Body-mounted cameras became the policing item du jour in November after Michael Brown's family urged all law enforcement departments to adopt them. Politicians and legislators agreed that video footage could have solved the murky details surrounding Brown's death, and possibly brought charges against Darren Wilson, the officer who shot him.
By that time, police departments throughout the country were already adopting the technology. New York City's force had a pilot project in the works; Los Angeles police had been testing cameras for months. In San Francisco, Supervisor John Avalos had renewed his push for a body camera cost assessment, which he first proposed in April. Avalos said these gadgets might have shed light on the March death of Alejandro Nieto, the man who was shot by a San Francisco cop in Bernal Heights. Like Michael Brown, Nieto became a cause celebre.

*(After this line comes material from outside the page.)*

Calculated properties

formula	symmetry	functional	N(E) within ~0.2 eV of EF [states/eV per atom]	highest spin moment of any atom [μ_B]	maximum absolute local orbital moment [μ_B]
FeRhSi2	P4/mmm	r²SCAN+SOC	0.383	1.319	0.015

{"compound": "ferroelectric orthorhombic hafnium dioxide", "system": "N_O-V_O pair, charge 0, spin 1/2, on the O site with 3 Hf at a mean 2.10 Å and the O site with 4 Hf at a mean 2.18 Å, about C1 symmetry, nucleus: Hf with 5 O at 2.03 to 2.24 Å and 1 N at 2.07 Å, 3.94 Å from the atom with the most spin", "method": "DD-PBE0 on HSE06 geometries", "remark": "hardly checked against measurements for such a metal; the electron may be partly the host's own; the orbital term is left out, and may be large; the isotropic part lacks core polarization", "isotropic ¹⁷⁷Hf hyperfine coupling a [MHz]": 30.7, "axial ¹⁷⁷Hf hyperfine coupling b (A∥ = a + 2b) [MHz]": 5.86}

In September, Deputy Policy Chief Sharon Ferrigno confirmed that San Francisco had received a $250,000 Department of Justice grant for a camera pilot program, which would be implemented "in the near future." SFPD is still ironing out its camera policy, according to a spokeswoman. Meanwhile, public opinion has shifted. With the Eric Garner chokehold death failing to produce an indictment of New York cop Daniel Pantaleo, pundits who once touted the unassailable truth of video are suddenly hedging.
So are protesters who turned out en masse to decry the Eric Garner verdict. Some believe that police will edit the footage, while others fear they'll use the cameras to spy on civilians. (San Jose police delayed its camera program over privacy concerns.) Avalos has also started to change his tune, voicing reservations about accountability and cost (storing footage is about $50-$60 per officer, per month, according to Avalos' legislative aide Jeremy Pollock).

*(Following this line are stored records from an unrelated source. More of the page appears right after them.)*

Computed values

PON in Cc, no. 9 by DFT-r2SCAN → ρ_calc 2.87 g/cm3, decomposition energy ΔEd (compound minus competing phases) 29 meV per atom, cohesive energy (E_coh) 4.93 eV atom⁻¹
Na2BaO2 in C2/c by DFT-HSE06 → V/N 18.0 Å3/atom
PrMnCo4 in F-43m, no. 216 by DFT-r2SCAN (remark: 4f levels left out) → computed band-gap energy 0.00 eV
Sr2Mn3Sb2O2 in I4/mmm by DFT-r2SCAN → largest atomic magnetic moment 4.02 μB, magnetic polarization J 0.00 T, abs(P(EF)) 0.0 %, energy of the lowest non-ferromagnetic order relative to the ferromagnetic state -240 meV per magnetic atom [experiment: ordered moment = 4.2 μB (for Mn, neutron powder diffraction)]
BaCuScSe3 in Cmcm by DFT-HSE06 → computed smallest valence-to-conduction band separation at the same k-point 1.77 eV, ρ_calc 5.53 g/cm3, decomposition energy ΔEd (compound minus competing phases) -45 meV per atom
NiMnI in P4/nmm, no. 129 by r2SCAN+rVV10 → magnetization M 0.00 μ_B/atom
Cs2CeInCl6 in Fm-3m, no. 225 by DFT-r2SCAN → computed band-gap energy 1.16 eV
SrGe3Br6 in Cc, no. 9 by DFT-HSE06 → computed band-gap energy 0.37 eV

"As the Eric Garner case shows, even clear evidence of egregious police aggression ... did not stop our racist justice system," Avalos says via text message.

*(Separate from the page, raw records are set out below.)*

First-principles data

| formula | symmetry | case | method | result |
|---|---|---|---|---|
| ReWS4 | No. 6 | 2D sheet, N = 2 layers | LDA | density of states within about 0.2 eV of the Fermi level 0.458 states/eV per atom |
| PtNi3 | No. 12 | (001) slab, film thickness 8.5 Å | PBE | density of states within about 0.2 eV of the Fermi level 1.690 states/eV per atom; spin polarisation near the Fermi level -76.37 %; largest spin moment on one atom 0.823 μB |
| PdNiGeSi | No. 26 | (010) slab, film thickness 12.1 Å | PBEsol | density of states within about 0.2 eV of the Fermi level 0.427 states/eV per atom |
| Mn3Ga | No. 194 | (0001) slab, film thickness 4.0 Å | LDA | density of states within about 0.2 eV of the Fermi level 1.172 states/eV per atom; spin polarisation near the Fermi level 25.42 %; largest spin moment on one atom 0.246 μB |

Maybe so. Granted, the Eric Garner case is not without historical precedent: A widely distributed video of the 1991 Rodney King beating failed to secure a guilty verdict from an all-white jury; two of the officers who bludgeoned King were ultimately sentenced on civil rights charges, but only after the federal government stepped in.
Still, many would say we're better off for having those videos. To date, millions have viewed the chokehold video of Eric Garner on YouTube. The footage inspired a spate of protests against police brutality, shutting down cities throughout the nation. It provides incontrovertible proof of the systemic failures that Avalos cites.
To undermine the cameras now might seem misguided, particularly in light of President Obama's new proposal to invest $75 million in the devices. Perhaps the takeaway from Eric Garner's death isn't that video doesn't work, it's that it can't exist in a vacuum. A machine can't deliver justice, but it can be a valuable tool.